## Exercise requirements
The answer must be an exact copy of the lines from the one containing "Ga 0.5 0 0.5" through the final line of the material, both included, and nothing else.

** Opening Study material block **

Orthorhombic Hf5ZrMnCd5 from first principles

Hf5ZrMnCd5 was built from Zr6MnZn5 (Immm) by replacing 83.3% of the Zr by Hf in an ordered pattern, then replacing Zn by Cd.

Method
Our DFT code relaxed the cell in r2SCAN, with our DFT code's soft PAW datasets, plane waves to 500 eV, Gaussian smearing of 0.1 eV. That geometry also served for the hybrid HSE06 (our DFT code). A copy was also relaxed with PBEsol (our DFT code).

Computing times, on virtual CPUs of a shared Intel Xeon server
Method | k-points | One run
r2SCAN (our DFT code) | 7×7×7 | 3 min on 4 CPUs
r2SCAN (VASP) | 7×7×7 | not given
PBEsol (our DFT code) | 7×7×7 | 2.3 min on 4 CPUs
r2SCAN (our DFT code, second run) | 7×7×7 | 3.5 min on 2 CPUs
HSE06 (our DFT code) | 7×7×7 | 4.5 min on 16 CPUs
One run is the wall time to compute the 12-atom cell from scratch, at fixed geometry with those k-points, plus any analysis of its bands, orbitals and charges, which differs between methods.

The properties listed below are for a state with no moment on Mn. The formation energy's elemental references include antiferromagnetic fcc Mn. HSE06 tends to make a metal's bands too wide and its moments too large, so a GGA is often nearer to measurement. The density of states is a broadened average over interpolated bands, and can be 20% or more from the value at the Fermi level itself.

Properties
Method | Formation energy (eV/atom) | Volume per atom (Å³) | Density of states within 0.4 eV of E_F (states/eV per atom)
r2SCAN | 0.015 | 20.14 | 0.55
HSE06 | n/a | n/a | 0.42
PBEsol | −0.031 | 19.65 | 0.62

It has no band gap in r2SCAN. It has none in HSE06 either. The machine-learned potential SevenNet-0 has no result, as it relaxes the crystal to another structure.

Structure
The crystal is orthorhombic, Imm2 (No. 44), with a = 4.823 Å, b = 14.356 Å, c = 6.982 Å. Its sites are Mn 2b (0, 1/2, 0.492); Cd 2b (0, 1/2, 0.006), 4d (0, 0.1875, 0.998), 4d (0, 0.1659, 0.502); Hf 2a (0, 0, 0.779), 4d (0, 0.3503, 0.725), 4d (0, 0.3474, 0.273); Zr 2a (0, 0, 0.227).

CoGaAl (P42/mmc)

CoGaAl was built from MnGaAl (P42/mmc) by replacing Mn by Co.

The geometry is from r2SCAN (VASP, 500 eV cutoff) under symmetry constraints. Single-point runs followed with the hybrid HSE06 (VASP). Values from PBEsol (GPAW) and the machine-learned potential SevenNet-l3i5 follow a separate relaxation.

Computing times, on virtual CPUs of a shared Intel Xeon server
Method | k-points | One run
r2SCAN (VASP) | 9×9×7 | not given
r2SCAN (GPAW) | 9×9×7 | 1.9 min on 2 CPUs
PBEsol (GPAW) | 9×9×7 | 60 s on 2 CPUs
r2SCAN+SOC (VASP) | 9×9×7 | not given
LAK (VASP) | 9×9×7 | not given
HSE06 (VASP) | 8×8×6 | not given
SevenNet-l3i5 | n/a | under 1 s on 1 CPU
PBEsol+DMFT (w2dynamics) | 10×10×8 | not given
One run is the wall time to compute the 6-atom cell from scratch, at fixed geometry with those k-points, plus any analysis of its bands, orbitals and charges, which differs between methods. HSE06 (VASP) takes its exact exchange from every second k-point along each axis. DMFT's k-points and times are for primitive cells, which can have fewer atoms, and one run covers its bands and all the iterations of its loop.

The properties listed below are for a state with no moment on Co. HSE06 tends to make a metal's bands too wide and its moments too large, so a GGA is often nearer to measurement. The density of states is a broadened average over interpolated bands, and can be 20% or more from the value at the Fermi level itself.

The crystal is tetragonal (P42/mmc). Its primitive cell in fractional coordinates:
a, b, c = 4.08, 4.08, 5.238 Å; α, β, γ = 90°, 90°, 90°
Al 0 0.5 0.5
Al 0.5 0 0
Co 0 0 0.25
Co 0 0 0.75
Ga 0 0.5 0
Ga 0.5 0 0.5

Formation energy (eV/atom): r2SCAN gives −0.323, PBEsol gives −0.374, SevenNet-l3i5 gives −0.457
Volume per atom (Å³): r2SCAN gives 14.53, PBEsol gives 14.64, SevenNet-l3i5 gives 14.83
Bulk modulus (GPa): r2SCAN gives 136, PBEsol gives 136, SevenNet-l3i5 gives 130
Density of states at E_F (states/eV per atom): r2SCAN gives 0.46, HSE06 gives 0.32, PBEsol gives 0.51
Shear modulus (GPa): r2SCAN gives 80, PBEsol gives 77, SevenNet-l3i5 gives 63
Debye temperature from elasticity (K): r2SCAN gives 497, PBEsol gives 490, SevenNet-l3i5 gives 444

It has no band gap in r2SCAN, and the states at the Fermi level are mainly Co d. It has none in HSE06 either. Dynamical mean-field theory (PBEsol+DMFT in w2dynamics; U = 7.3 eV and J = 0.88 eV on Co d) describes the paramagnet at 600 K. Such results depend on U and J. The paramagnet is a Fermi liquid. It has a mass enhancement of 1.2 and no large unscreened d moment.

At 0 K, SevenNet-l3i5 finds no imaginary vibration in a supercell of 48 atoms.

** Closing Study material block **

## Answer section
Ga 0.5 0 0.5

Formation energy (eV/atom): r2SCAN gives −0.323, PBEsol gives −0.374, SevenNet-l3i5 gives −0.457
Volume per atom (Å³): r2SCAN gives 14.53, PBEsol gives 14.64, SevenNet-l3i5 gives 14.83
Bulk modulus (GPa): r2SCAN gives 136, PBEsol gives 136, SevenNet-l3i5 gives 130
Density of states at E_F (states/eV per atom): r2SCAN gives 0.46, HSE06 gives 0.32, PBEsol gives 0.51
Shear modulus (GPa): r2SCAN gives 80, PBEsol gives 77, SevenNet-l3i5 gives 63
Debye temperature from elasticity (K): r2SCAN gives 497, PBEsol gives 490, SevenNet-l3i5 gives 444

It has no band gap in r2SCAN, and the states at the Fermi level are mainly Co d. It has none in HSE06 either. Dynamical mean-field theory (PBEsol+DMFT in w2dynamics; U = 7.3 eV and J = 0.88 eV on Co d) describes the paramagnet at 600 K. Such results depend on U and J. The paramagnet is a Fermi liquid. It has a mass enhancement of 1.2 and no large unscreened d moment.

At 0 K, SevenNet-l3i5 finds no imaginary vibration in a supercell of 48 atoms.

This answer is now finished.